Back in my “younger” days of malware response, tool sets were pretty limited and there seemed to be just a few strong "antimalware” package tools available. One of those I depended on was Spybot-Search & Destroy.  As my skills got sharper and my toolsets became more focused due to the advances in malware, I gradually drifted away from using it regularly.  I was pleased recently to find that they are still kicking strong and have recently made available Spybot Search & Destroy 2.0 Beta 4 for public download and testing.  This version offers “Live Protection” by default, performance improvements, and Explorer shell integration.  Check it out!

The ISC Diary handler Chris Mohan posted Safer Windows Incident Response with a reminder of the dangers of incident-response handler’s cross contamination when working on a potentially compromised system.

Windows Incident Response bloggist Keydet89 has some good tips, and touches on incident response items in his New Stuff post from a just a few days ago.

Specifically he calls out to Corey Harrell’s Journey Into Incident Response blog post Linkz 4 Exploits to Malware. In it, Cory gives some perspectives on Harlan’s Malware Detection Checklist.  Checklists like this are a great starting point for incident response.  Granted, every situation is different, and the hardware, software, and network topology that you operate in may require much fine-tuning to dial-it-in for the best signal to noise ratio. But that’s the point, take the time to develop a structured incident response plan/checklist and the investment will pay off when the stress in on…helping guide you and ensuring no stone gets left unturned.

Cory goes on to address alternatives at finding malware, mentioning Mark Morgan over at My Stupid Forensic Blog discussing How to Identify Malware Behavior.  He then leads over to touch on malware analysis via The Hexacorn blogs post Automation vs. In-depth Malware Analysis.

Both Cory’s post and the referenced links reminded me of Mark Russinovich’s most excellent material recently posted at the Sysinternals Site Discussion pages:

Zero Day Malware Cleaning with the Sysinternals Tools (link to PDF): Mark has posted the slides from the highly-attended and well received Blackhat 2011 Workshop he delivered last week, Zero Day Malware Cleaning with the Sysinternals Tools, which demonstrates how to use the Sysinternals tools to hunt down and eliminate malware.

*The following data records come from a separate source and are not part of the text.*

Machine-learning estimates, not calculations

F-43m SiC(100) on Fm-3m Rb2Te(111)
functional: ML-r²SCAN+rVV10
work of separation: 0.29 J/m²

tetragonal MnAl (001) on a rhombohedral Ga3PO7 (11-20) substrate
functional: ML-r²SCAN+rVV10
remark: this method failed a lab check: work of separation
work of separation: 2.82 J/m²

hexagonal SrP (10-10) on a cubic SrZrO3 (100) substrate
functional: ML-r²SCAN+rVV10
work of separation: 1.31 J/m²

cubic Mg2Sn (110) on a cubic Tl2PtCl6 (100) substrate
functional: ML-r²SCAN+rVV10
work of separation: 0.78 J/m²

rhombohedral TeO3 (11-20) on a tetragonal GeO2 (100) substrate
functional: ML-r²SCAN+rVV10
work of separation: 2.29 J/m²

orthorhombic ScSi (010) on a monoclinic InTaO4 (010) substrate
functional: ML-r²SCAN+rVV10
remark: this method failed a lab check: work of separation
work of separation: 2.17 J/m²

rhombohedral Ni3C (01-12) on a trigonal Ti6O (0001) substrate
functional: ML-r²SCAN+rVV10
work of separation: 5.25 J/m²

cubic NbN (100) on a cubic NdPt2 (111) substrate
functional: ML-r²SCAN+rVV10
work of separation: 2.25 J/m²

rhombohedral KDyS2 (0001) on a hexagonal InN (0001)A substrate
functional: ML-r²SCAN+rVV10
work of separation: 0.55 J/m²

Im-3m Ta(100) on P4/mmm FeNi(101)
functional: ML-r²SCAN+rVV10
work of separation: 4.08 J/m²

Pnma Cr3C2(101) on I4/mmm KrF2(112)
functional: ML-r²SCAN+rVV10
remark: this method failed a lab check: work of separation
work of separation: 3.98 J/m²

Im-3m Mo(100) on Fm-3m Th(100)
functional: ML-r²SCAN+rVV10
work of separation: 3.79 J/m²

orthorhombic TaB (010) on a cubic Sc4C3 (100) substrate
functional: ML-r²SCAN+rVV10
remark: this method failed a lab check: work of separation
work of separation: 4.35 J/m²

cubic GaP (100) on a cubic GaN (100) substrate
functional: ML-r²SCAN+rVV10
work of separation: 2.81 J/m²

hexagonal Ta2AlC (0001) on a hexagonal Pd2Si (0001) substrate
functional: ML-r²SCAN+rVV10
work of separation: 4.32 J/m²

cubic TiRe (110) on a cubic RuTe2 (110) substrate
functional: ML-r²SCAN+rVV10
remark: this method failed a lab check: work of separation
work of separation: 3.35 J/m²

These calculated values have been blurred a little, so none is exact

approximate HSE06 run on monoclinic HfO2, Mg at a site normally held by Hf next to Lu at a site normally held by Hf (remark: the host may rearrange around Lu_Hf–Mg_Hf(+1); the host may rearrange around Mg_Hf(+1)) finished: binding energy for Lu_Hf(0) + Mg_Hf(+1) → Lu_Hf–Mg_Hf(+1) = 0.31 eV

These calculated values have been blurred a little, so none is exact

HfO2 (space group Pca21), interstitial Pd atom [0], polar orthorhombic / approximate r2SCAN / diffusion barrier (along [0 0 1]): 0.86 eV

The team at Mandiant really lead the way in the IR community as well. Not only is their business based on incident response, they continue to offer great MANDIANT: Free Software to the IR community. Those tools aid in detection, analysis, and reporting of all kinds of bad-things. 

TZWorks also offers a great selection of specialized (and free) Prototype Downloads for Forensic tools covering areas such as Artifact Analysis, Registry/Event Analysis, NTFS Analysis, Network Utilities, and PE Utilities. And they come in both 32 and 64-bit flavors!

To borrow a concept from the PDCA process, incident response needs to be seen as a continual process; plan for incident detection, do the incident response, check & study your response and findings, and act on that knowledge to improve your future responses.  All of the items mentioned in the links above can contribute to that process.

For a good read, take a look at F-Secure’s post How we found the file that was used to Hack RSA. This is a fantastic example of not being satisfied with the initial response and mitigation, but going the extra mile to hunt down the actual file used in the RSA attack.  In doing so, they discover that while the attack plan may have been quite specialized, the actual attack vector wasn’t so much.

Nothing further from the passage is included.